Paper No. 2-7
Presentation Time: 10:20 AM
40AR/39AR K-FELDSPAR THERMOCHRONOLOGY RESULTS FROM THE SOUTHERN LAKE SUPERIOR REGION: REHEATING AND STABILIZATION OF PROTEROZOIC LITHOSPHERE RELATED TO LATE PROTEROZOIC MAGMATIC UNDERPLATING
Recent reconstructions of intermediate-temperature thermal histories of Archean portions of the southern Canadian Shield suggest some amount of prolonged mid-crustal residence followed by significant (>5 km) exhumation at or after ca. 1000 Ma interpreted to be caused by crustal thickening and isostatic uplift due to Midcontinent Rift System (MRS) magmatic underplating (McDannell et al., 2018).

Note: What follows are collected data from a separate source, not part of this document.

Simulation summary

At the WC level, monoclinic Ag2Mn2AsS6 (space group C2/c) shows a near-Fermi-level density of states (DOS, window half-width ≈ 0.4 eV) of 0.392 states/eV per atom and a spin polarization ratio near the Fermi energy of -48.57 %.
At the LDA level, PbFCl-type CaFCl (-2.4% isotropic strain within the (001) plane) shows a calculated smallest direct gap of 5.384 eV.
At the HSE06 level, PrMo2Si2C (space group P4/mmm) (remark: 4f levels left out) shows a calculated band gap Eg of 0.0 eV.
At the PBEsol level, orthorhombic barium metaniobate (space group Pmma) (+2.4% biaxial strain in (001), no Poisson relaxation) (remark: doubtful: the result may have an error that comes from the set-up or the analysis) shows a me* of 0.63 m_e.
At the PET-OMat-S (machine-learned potential) level, orthorhombic ZnIrLaCa (space group Amm2) shows a formation energy of -0.5 eV per atom.
At the r²SCAN level, tetragonal CuIr6Fe (space group P4/mmm) (remark: doubtful) shows a softest optical mode frequency at q = 0 (negative if unstable) of 82.80 cm^-1.
According to r²SCAN, monoclinic VWSiGe3 (space group C2) has a density ρ of 9.152 g cm⁻³, an average nearest-neighbor distance of 2.526 angstrom, an a-axis length of 4.714 angstrom, a lattice constant b of 8.647 angstrom, a lattice constant c of 4.882 angstrom and a lattice angle β of the conventional cell of 118.8 degrees.
According to SevenNet-0+D3(BJ) (machine-learned potential), orthorhombic carbon diselenide (space group Pnma) (remark: doubtful: it relaxed to a cell whose proportions differ from the given one's by over 8%) has a cell volume per atom of 30 Å³ per atom.
According to r²SCAN, orthorhombic PtLaGe2 (space group Cmcm) (uniaxial [010] strain of +2.4%) has a cell volume per atom of 21 Å³ per atom.
According to LDA, cubic BaKAs (space group F-43m) (remark: doubtful) has a static dielectric constant κ of 10.
According to r²SCAN, orthorhombic Ni4Zr2HfGe4 (space group Immm) (uniaxial [100] strain of -1%) has a cell volume per atom of 15 Å³ per atom.
According to PBEsol, hexagonal SnRh2Ba (space group P6_3/mmc) (-3% isotropic strain within the (10-10) plane) has a calculated band gap Eg of 0.0 eV.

Conventional 40Ar/39Ar microcline plateau ages of ca. 1000 and 900 Ma in Wisconsin suggest the 1900-1700 Ma accreted Paleoproterozoic terranes also finally cooled below 250 C at and after 1000 Ma. Additionally, new K-feldspar multi-diffusion domain (MDD) inverse thermal history modeling results from central and southern Wisconsin yield complex spectra signifying either slow cooling or resetting beginning ca. 1100 Ma. Although the currently exposed levels of both Archean and Proterozoic crust of the southern Canadian Shield yield similar intermediate-temperature cooling ages and thermal histories, geologic evidence indicates cooling of the Proterozoic province rocks to be related primarily to reheating of already shallow upper-crustal levels, not to cooling via exhumation of mid-crustal levels. Such evidence includes geon 14 supracrustal sedimentary rocks intruded by the shallow level Wolf River batholith, and the presence of MRS dike swarms. At ca. 1.0 Ga, magmatic underplating of already stabilized Archean Superior Province lithosphere to the north caused it to be ‘destabilized’ and to undergo widespread exhumation. In contrast, relatively young Proterozoic continental lithosphere of southern Laurentia was extensively underplated by mafic magmatism, which may have ultimately contributed to its stabilization.